I have driven through Little Falls in recent times sometimes stopping
off at the Morris Canal Park to look at the Falls there. But I had only gotten glimpses in passing of
the institutions that played role in my young days.
It was cold and rainy when I park the car near the park and crossed
over to that place where Jimmy and I sat after our marathon shore experience in
the Summer of 69.
I was thrilled to see that the World War 1 tank still stood where it had
when we were last there. Jimmy and his
gang used to sit on it and smoke pot and dump roaches inside of it. They used to joke about filling it up with
roaches and then later pined over the possibility of breaking into it when pot was
short in supply. They figure they might re-roll all the roaches they dumped
inside.
Because of the rain it was hard to linger there, and I took cover under
some relatively new wooden structures built over to stone icons that were the
foundation pieces of that little village.

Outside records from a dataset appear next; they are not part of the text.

Computed values

compound; symmetry; case; method; remark; result; lab value
Ni1 Zn1; -; slab model of the (110) surface, approximately 12 Å thick, with Ag on the outermost Zn sites; PBE; doubtful; near-Fermi-level density of states (DOS, window half-width ≈ 0.2 eV) 0.553 states/eV per atom; -
tetragonal BaNi₂As₂; -; (100)-oriented surface, 8.2 Å slab; PBEsol; -; near-Fermi-level density of states (DOS, window half-width ≈ 0.2 eV) 0.845 states/eV per atom; -
NbPS; Immm; -; PBE; -; near-Fermi-level density of states (DOS, window half-width ≈ 0.2 eV) 0.588 states/eV per atom; -
Si5C; P3m1; (11-20) surface, 5.4 Å film; PBE; -; near-Fermi-level density of states (DOS, window half-width ≈ 0.2 eV) 0.276 states/eV per atom; -
Pd (palladium); -; slab model of the (001) surface, thickness ≈ 14 Å; PBEsol; -; near-Fermi-level density of states (DOS, window half-width ≈ 0.2 eV) 2.282 states/eV per atom; -
AgNiCuAl; P4mm; (110) surface, 4.1 Å film; r2SCAN; doubtful; near-Fermi-level density of states (DOS, window half-width ≈ 0.2 eV) 0.447 states/eV per atom; -
Co1 Ni2; P-3m1; (0001)-oriented surface, 6.0 Å slab; PBEsol; -; "near-Fermi-level density of states (DOS, window half-width ≈ 0.2 eV) 1.393 states/eV per atom; spin polarization P close to the Fermi level -77.84 %; largest on-site spin moment 1.787 Bohr magnetons"; -
Li1 Pd2 Sb1; Fm-3m; (110)-oriented surface, 9.0 Å slab; PBE; -; near-Fermi-level density of states (DOS, window half-width ≈ 0.2 eV) 0.509 states/eV per atom; -
Pt3 Se4 Te2; C2/m; (010)-oriented surface, 5.8 Å slab; LDA; -; near-Fermi-level density of states (DOS, window half-width ≈ 0.2 eV) 0.612 states/eV per atom; -
B2 CoFe; -; -; r2SCAN; -; "near-Fermi-level density of states (DOS, window half-width ≈ 0.2 eV) 0.379 states/eV per atom; average v_F 6.260 10⁵ m/s; spin polarization P close to the Fermi level -31.47 %; largest on-site spin moment 2.978 Bohr magnetons"; ordered moment = 2.9 μB (for Fe)
Pb (lead); -; slab model of the (0001) surface, thickness ≈ 15 Å; r2SCAN; -; near-Fermi-level density of states (DOS, window half-width ≈ 0.2 eV) 0.631 states/eV per atom; -
CoAl (cobalt aluminide); C2/m; -; PBE; -; "near-Fermi-level density of states (DOS, window half-width ≈ 0.2 eV) 0.691 states/eV per atom; spin polarization P close to the Fermi level -24.45 %; largest on-site spin moment 0.547 Bohr magnetons"; -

Calculated properties

r2SCAN+rVV10 gives H_i near the a-HfO<sub>2</sub>/1L-WSe<sub>2</sub> interface (0.4 Å into the monolayer WSe2 from interface 1, bonded to 1 O at charge +1, bonded to 1 Hf at charge -1) (remark: one site in one model; its depth differs with its charge; the same calculation in HSE06 missed its lab check) a Hubbard U of the defect level, U_eff, with q = 0 as the middle charge state of -2.56 eV.
r²SCAN gives the N-for-O substitution in amorphous In-Zn oxide with 1 In to every 5 Zn (at an O site originally bonded to Zn at 1.93 Å, Zn at 1.99 Å, Zn at 2.04 Å, Zn at 2.07 Å) (remark: a learned potential made the glass; not checked against measurements, and a related check on crystals missed; a single hole may be bound too weakly; one site in one model; in a larger cell the conduction band may take its electrons) an effective Hubbard correlation energy U of the defect of 0.07 eV.
HSE06 predicts that a peroxide O-O dimer (self-trapped holes, defect charge +2) in amorphous In-Ga-O (1:5 In:Ga) (on atoms within a few Å of an O site at the top of the valence band, originally bonded to Ga at 1.77 Å, Ga at 1.81 Å) (remark: a learned potential made the glass; not checked against measurements, and a related check on crystals missed; a single hole may be bound too weakly; one site in one model) has an effective Hubbard correlation energy U of the defect of -0.43 eV.
TASK predicts that O_i point defect near the interface of a-Al<sub>2</sub>O<sub>3</sub> on a-InGaZnO<sub>4</sub> (2.3 Å into the amorphous InGaZnO4 from interface 1, bonded to 2 O at charge +2, bonded to 2 Ga + 1 Zn at charge -2) (remark: one site in one model; includes a wider rearrangement of the stack; the defect moves or rebonds away from this site; not converged with the cell's size; the same calculation in HSE06 missed its lab check) has a Hubbard U of the defect level, U_eff, with q = -1 as the middle charge state of -0.02 eV.
HSE06 (relaxed in HSE06) gives N on O's site in amorphous InGaZnO4 of low density (5.24 g/cm³) (at an O site originally bonded to Ga at 1.91 Å, Zn at 1.95 Å, In at 2.17 Å) (remark: a learned potential made the glass; not checked against measurements, and a related check on crystals missed; one site in one model) an effective Hubbard correlation energy U of the defect of 0.68 eV.
HSE06 (relaxed in HSE06) gives the N_O defect in a-In-Ga-Zn-O with a cation ratio of In:Ga:Zn = 1:2:1 (at an O site originally bonded to Ga at 1.82 Å, Ga at 1.90 Å, In at 2.20 Å) (remark: a learned potential made the glass; not checked against measurements, and a related check on crystals missed; one site in one model) an effective Hubbard correlation energy U of the defect of -0.11 eV.
HSE06 (relaxed in HSE06) gives the N-for-O substitution in amorphous In-Ga oxide with 1 In to every 1 Ga (at an O site originally bonded to Ga at 1.84 Å, Ga at 1.84 Å, In at 2.18 Å) (remark: a learned potential made the glass; not checked against measurements, and a related check on crystals missed; one site in one model; includes a lasting rearrangement of the glass) an effective Hubbard correlation energy U of the defect of -0.04 eV.
TASK predicts that interstitial H near the interfaces of the Hf<sub>0.5</sub>Zr<sub>0.5</sub>O<sub>2</sub>/SiO<sub>2</sub> stack on Si(001) (4.8 Å into the amorphous Hf0.5Zr0.5O2 from interface 2, the first interface of SiO2 with Hf0.5Zr0.5O2, bonded to 1 O at charge +1, bonded to 1 Hf + 2 Zr at charge -1) (remark: one site in one model; the H stays a proton, with its electrons on the stack's own atoms; the same calculation in HSE06 missed its lab check) has a Hubbard U of the defect level, U_eff, with q = 0 as the middle charge state of -2.36 eV.
TASK predicts that interstitial H near the interface of SiO2 on Si(110) (0.0 Å into the Si from interface 2, bonded to 1 O at charge +1, bonded to 1 Si at charge -1) (remark: one site in one model; a charge may be bound only by the small cell; its depth differs with its charge; the same calculation in HSE06 missed its lab check) has a Hubbard U of the defect level, U_eff, with q = 0 as the middle charge state of -0.36 eV.
r²SCAN gives V_N near the interfaces of Si<sub>3</sub>N<sub>4</sub> on polar-terminated Al<sub>0.25</sub>Ga<sub>0.75</sub>N (2.3 Å into the amorphous Si3N4 from interface 2, the N face, (000-1), of Al0.25Ga0.75N against Si3N4, at a site bonded to 3 Si) (remark: one site in one model; the defect moves or rebonds away from this site; not converged with the cell's size; the same calculation in HSE06 missed its lab check) a Hubbard U of the defect level, U_eff, with q = -2 as the middle charge state of -1.23 eV.
TASK predicts that a dangling bond on Ge bonded to three Ge atoms near the interface of nitrogen-incorporated GeO<sub>2</sub> on Ge(001) (0.9 Å into the Ge from interface 2) (remark: one site in one model; the same calculation in HSE06 failed its lab check on Si and SiC) has a Hubbard U of the defect level, U_eff, with q = 0 as the middle charge state of 0.54 eV.
HISS predicts that N vacancy close to the Si(001)/Si<sub>2</sub>N<sub>2</sub>O interface (0.4 Å into the Si from interface 2, at a site bonded to 3 Si) (remark: one site in one model; the carrier is trapped on other atoms nearby; the same calculation in HSE06 missed its lab check) has a Hubbard U of the defect level, U_eff, with q = +2 as the middle charge state of 0.53 eV and a Hubbard U of the defect level, U_eff, with q = +1 as the middle charge state of 1.81 eV.
r²SCAN gives an O vacancy near the interface of SiO2 on the polar faces of 4H-SiC (4.0 Å into the amorphous SiO2 from interface 1, the Si face, (0001), of 4H-SiC against SiO2, at a site bonded to 2 Si) (remark: one site in one model; a nearby site is lower; a lower state of another sort isn't counted; the same calculation in HSE06 missed its lab check) a Hubbard U of the defect level, U_eff, with q = +1 as the middle charge state of 0.09 eV.
HSE06 predicts that the N_O defect in a-In-Ga-Zn-O with a cation ratio of In:Ga:Zn = 10:1:1 (at an O site originally bonded to In at 2.11 Å, In at 2.18 Å, In at 2.20 Å, In at 2.44 Å) (remark: a learned potential made the glass; not checked against measurements, and a related check on crystals missed; a single hole may be bound too weakly; one site in one model) has an effective Hubbard correlation energy U of the defect of -0.57 eV.
HSE06 (relaxed in HSE06) predicts that interstitial O in a non-crystalline In-Ga-Zn mixed oxide (In:Ga:Zn = 3:2:1 by moles of metal) (at a site where it rests at charge 0 as a peroxide ion, with O bonded to Ga at 1.94 Å, Ga at 2.00 Å, and O bonded to Zn at 1.97 Å, Zn at 2.35 Å) (remark: a learned potential made the glass; not checked against measurements, and a related check on crystals missed; one site in one model) has an effective Hubbard correlation energy U of the defect of -0.34 eV.
r²SCAN predicts that interstitial O in amorphous In-Ga-Zn oxide (In:Ga:Zn = 4:1:1) (at a site where it rests at charge 0 as a peroxide ion, with O bonded to Zn at 2.04 Å, In at 2.20 Å, In at 2.46 Å, and O bonded to In at 2.10 Å, In at 2.35 Å) (remark: a learned potential made the glass; not checked against measurements, and a related check on crystals missed; a single hole may be bound too weakly; one site in one model) has an effective Hubbard correlation energy U of the defect of -0.58 eV.
HSE06 gives V_O near the interfaces of a HfO<sub>2</sub>/SiO<sub>2</sub> bilayer on Si(110) (1.6 Å into the amorphous SiO2 from interface 2, the first interface of SiO2 with HfO2, at a site bonded to 2 Si) (remark: one site in one model; not converged with the cell's size; this method missed its lab check) a Hubbard U of the defect level, U_eff, with q = +1 as the middle charge state of -2.86 eV.
HSE06 (relaxed in HSE06) gives N on O's site in amorphous In-Ga-Zn oxide (In:Ga:Zn = 2:2:1) (at an O site originally bonded to In at 2.12 Å, Zn at 2.13 Å, In at 2.19 Å, In at 2.25 Å) (remark: a learned potential made the glass; not checked against measurements, and a related check on crystals missed; one site in one model) an effective Hubbard correlation energy U of the defect of -0.63 eV.
HSE06 gives N on O's site in amorphous Ga-Zn oxide (Ga:Zn = 5:1) (at an O site originally bonded to Ga at 1.86 Å, Ga at 1.89 Å, Ga at 1.98 Å) (remark: a learned potential made the glass; not checked against measurements, and a related check on crystals missed; a single hole may be bound too weakly; one site in one model; may include the glass's own relaxation) an effective Hubbard correlation energy U of the defect of 0.30 eV.
HSE06 (relaxed in HSE06) predicts that (O<sub>2</sub>)_i in amorphous In–Ga–Zn–O (In:Ga:Zn = 3:1:1) (at a site beside a void where it rests at charge 0 as a triplet O2 molecule, with O bonded to no metal, and O bonded to no metal) (remark: a learned potential made the glass; not checked against measurements, and a related check on crystals missed; one site in one model) has an effective Hubbard correlation energy U of the defect of -0.34 eV.
TASK predicts that an O vacancy near the interface of amorphous HfO2 on amorphous Al2O3 (5.1 Å into the amorphous Al2O3 from interface 2, at a site bonded to 3 Al) (remark: one site in one model; not converged with the cell's size; a lower structure may be missing; the same calculation in HSE06 missed its lab check) has a Hubbard U of the defect level, U_eff, with q = +1 as the middle charge state of -0.99 eV.
HSE06 predicts that interstitial O in a non-crystalline In-Ga-Zn mixed oxide (In:Ga:Zn = 1:1:2 by moles of metal) (at a site where it rests at charge 0 as a peroxide ion, with O bonded to Ga at 1.89 Å, Ga at 1.97 Å, and O bonded to Zn at 2.10 Å, In at 2.14 Å) (remark: a learned potential made the glass; not checked against measurements, and a related check on crystals missed; a single hole may be bound too weakly; one site in one model; includes a lasting rearrangement of the glass) has an effective Hubbard correlation energy U of the defect of -0.69 eV.
DD-PBE0 gives the N-for-O substitution in amorphous In-Ga oxide with 3 In to every 1 Ga (at an O site originally bonded to Ga at 1.97 Å, In at 2.12 Å, In at 2.19 Å, In at 2.32 Å) (remark: a learned potential made the glass; not checked against measurements, and a related check on crystals missed; a single hole may be bound too weakly; one site in one model) an effective Hubbard correlation energy U of the defect of 0.08 eV.
HSE06 (relaxed in HSE06) gives a peroxide-type STH defect (q = +2) in a-InGaZnO (In/Ga/Zn = 3/1/2) (on atoms within a few Å of an O site at the top of the valence band, originally bonded to Ga at 1.97 Å, Zn at 1.97 Å, Zn at 2.01 Å, Zn at 2.03 Å) (remark: a learned potential made the glass; not checked against measurements, and a related check on crystals missed; one site in one model) an effective Hubbard correlation energy U of the defect of -0.47 eV.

Simulation summary

Ba₃CaGa₄ (C2/m); r2SCAN; electrons per atom (filled shells, Ba 5p) 6.0; band centre from the Fermi level (filled shells, Ba 5p) -14.07 eV; electrons per atom (filled shells, Ga 4s) 1.3; band centre from the Fermi level (filled shells, Ga 4s) -5.84 eV; electrons per atom (filled shells, Ga 4p) 2.8; band centre from the Fermi level (filled shells, Ga 4p) -1.51 eV
MnAuI₆ (C2/m); HSE06; computed band gap 0.0 eV
SrRhIrO₆ (P312); r2SCAN; net moment 0.0 μB/atom
SrMg2Ga4Al (R-3m); r2SCAN; energy of formation -0.2 eV/atom
K₂PbZn₂Se₄ (C2/m); r²SCAN+rVV10; computed least direct gap 1.80 eV; computed band gap with spin-orbit coupling 1.45 eV
CsRbSnCl₄ (I4mm); r²SCAN+rVV10; mean Bader basin volume (Cs) 40.8 Å³; mean Bader basin volume (Rb) 30.8 Å³; mean Bader basin volume (Sn) 20.6 Å³; mean Bader basin volume (Cl) 36.3 Å³
LaRuRhAs2 (I-4m2); r2SCAN; electrons per atom (filled shells, La 5d) 2.1; band centre from the Fermi level (filled shells, La 5d) -2.85 eV; electrons per atom (filled shells, La 4f) 0.2; band centre from the Fermi level (filled shells, La 4f) -1.84 eV; electrons per atom (filled shells, Ru 4d) 7.3; band centre from the Fermi level (filled shells, Ru 4d) -2.79 eV
La₄GeSbN (Cmcm); r²SCAN+rVV10; magnetisation 0.066 T; spin polarisation at Fermi level 19 %
K₂MgPuS₄ (P2/m); r2SCAN; electron mass (along a) 2.3 m_e; electron mass (along b) 2.9 m_e
Cu₅AgAl₂ (Pbam); r2SCAN; interband ε2 (3 eV) 12; interband ε2 (5 eV) 6.4
KIBrF (R3m); r²SCAN+rVV10; field gradient Vzz (F) 11.9 ×10²¹ V/m²; field gradient's asymmetry (F) 0.00
Y₂Ni₂Pt₅Ga (P4/mbm); r2SCAN; electrons per atom (filled shells, Ga 4s) 1.2; band centre from the Fermi level (filled shells, Ga 4s) -6.73 eV; electrons per atom (filled shells, Ga 4p) 2.3; band centre from the Fermi level (filled shells, Ga 4p) -3.53 eV
Mo₄O₁₁ (Pc); r²SCAN+U; density 4.00 g/cm³
Sr₂Zn₂O₂TeS (P3m1); r2SCAN; field gradient Vzz (Te) 1.16 ×10²¹ V/m²; field gradient's asymmetry (Te) 0.00; field gradient Vzz (S) -7.35 ×10²¹ V/m²; field gradient's asymmetry (S) 0.00; quadrupole coupling size (S) 12.3 MHz; highest NQR line (S) 6.17 MHz
CrFe₄Ir (F4̄3m); r2SCAN; plasma frequency 3.85 eV; rms Fermi velocity 3.92 ×10⁵ m/s; resistivity times mean free path 13.6 ×10⁻¹⁶ Ω m²; spin polarisation of current -4 %
YCo₂Al₈ (Pbam); r2SCAN; field gradient Vzz (Y) -4.69 ×10²¹ V/m²; field gradient's asymmetry (Y) 0.68
PdPt₂Cu₉ (P4/mmm); r2SCAN; interband ε2 (0.5 eV) 12; interband ε2 (0.75 eV) 13; interband ε2 (1 eV) 26; interband ε2 (1.25 eV) 29; interband ε2 (1.5 eV) 24; interband ε2 (2 eV) 17
PbVO(PO₄) (P1̄); r²SCAN+U shifted to the HSE06 gap; refractive index at 589 nm (nearly perpendicular to the ab plane) 1.97; refractive index at 589 nm (at 38° from b) 2.01; refractive index at 589 nm (at 32° from a) 2.06
Tl₂W₃MoO₁₂ (C2/m); r²SCAN+U; nearest neighbours (W–O) 1.87 Å; nearest neighbours (Mo–O) 1.99 Å; nearest neighbours (Tl–O) 2.75 Å
Cs₂PaTeI₅ (I4mm); r²SCAN+rVV10 shifted to the HSE06 gap; computed onset above band gap 0.27 eV; onset of direct absorption at 10 per μm 2.70 eV; direct absorption at 589 nm 0.010 per μm; efficiency of an ideal solar cell 0.5 μm thick by direct absorption 14.5 %
TlBCl₄ (P4̄2₁c); r²SCAN+rVV10 shifted to the HSE06 gap; refractive index at 589 nm (across c) 1.84; refractive index at 589 nm (along c) 1.87
SrZr(AsO₄)₂ (P3̄m1); r2SCAN; mean Bader basin volume (Sr) 17.8 Å³; mean Bader basin volume (Zr) 10.1 Å³; mean Bader basin volume (As) 7.5 Å³; mean Bader basin volume (O) 16.9 Å³
SrPuCl6 (R-3); HSE06; computed least direct gap 2.89 eV
InSnBi2 (P4/mmm); r²SCAN+rVV10; energy of formation 0.1 eV/atom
Computed values

Li4ZnN3H3 (space group Imm2, orthorhombic) by r²SCAN -> splitting of the top two valence bands 0.24 eV
Tl3SmBi2S6 (space group C2/m, monoclinic) by r2SCAN+rVV10 -> splitting of the top two valence bands 0.62 eV
diopside (CaMgSi2O6) (space group C2/c, monoclinic) by r²SCAN -> splitting of the top two valence bands 0.06 eV
K2MgZrMo4O16 (space group C2/m, monoclinic) by r²SCAN -> splitting of the top two valence bands 0.11 eV
KHgTlTe (space group F-43m, cubic) by r2SCAN+rVV10 -> splitting of the top two valence bands 0.78 eV
anatase-type SnO2 by r²SCAN -> splitting of the top two valence bands 0.00 eV
RbICl2 (space group R-3m, rhombohedral) by r2SCAN+rVV10 -> splitting of the top two valence bands 0.36 eV
Li4Ra3P4 (space group Immm, orthorhombic) by r²SCAN -> splitting of the top two valence bands 0.15 eV
AgGaGeS4 (space group P1) by r²SCAN -> splitting of the top two valence bands 0.17 eV
Li4Sc3GaS8 (space group R-3m, rhombohedral) by r²SCAN -> splitting of the top two valence bands 0.00 eV
C14H8N6O2 (space group P21/c, monoclinic) by r2SCAN+rVV10 -> splitting of the top two valence bands 0.00 eV
K3AsF6 (space group P21/c, monoclinic) by r²SCAN -> splitting of the top two valence bands 0.00 eV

The rusted park bench Jimmy and I sat on to wait for my bus to go back
to the other end of Paterson was gone but they were marble replacements
lingering nearby.
What I never noticed then and what struck me very hard now was the Time
Capsule that I didn't notice them but
stood out prominently in the rain, a time capsule installed in April 1968 just
about the time Frank and I first came there to get him a job at the Little
Falls laundry, the event that started my whole journey through life with Jimmy
and the gang.
It seemed to me that it was our time capsule preserving something
special and that it would be there to be reopened long after all of us had
passed on.
From there I took the stroll down East Main Street to where it dipped
and then started to rise up the Long Hill to great notch. Everything seemed
stretched out and distance is greater than my memory had made them. And I understood for the first time why Jimmy
constantly manipulated Ralph into driving him around this was not a place you
could easily walk around in and get any place fast.
The laundromat where I had spent the night while working in Little
Falls laundry was gone replaced by Dunkin Donuts with another similar laundromat
facility a few doors down in the same strip mall with a Quick Chek Jimmy would have loved had it been there when
we were kids.
The massive brick edifice that was once the Little Falls laundry still
stood there though now subdivided into other uses, a haunting singularity in
the middle of our lives weighing us down with memories.
The bar bowling alley across the street is long gone replaced by more
modern buildings city fathers assumed were more respectable. The bungalows in
which Garrick lived with Jean for a time we're also gone, replaced by
townhouses yet strangely they had kept the magnificent trees.
For a time, I just stood on a small bridge near a narrow river in the
pouring rain getting splashed on by speeding traffic as it went by and hit the
puddles.
Then slowly -- full of memories --
I made my way back to the park and then to the car and then took the slow drive
out to where Bob once lived and then through the tunnel that led to the place
where the Red Baron once was and then I drove home.
I kept thinking of that time
capsule in the park and understood that I am also a time capsule that someday
someone will open and see all this that once was and is no more.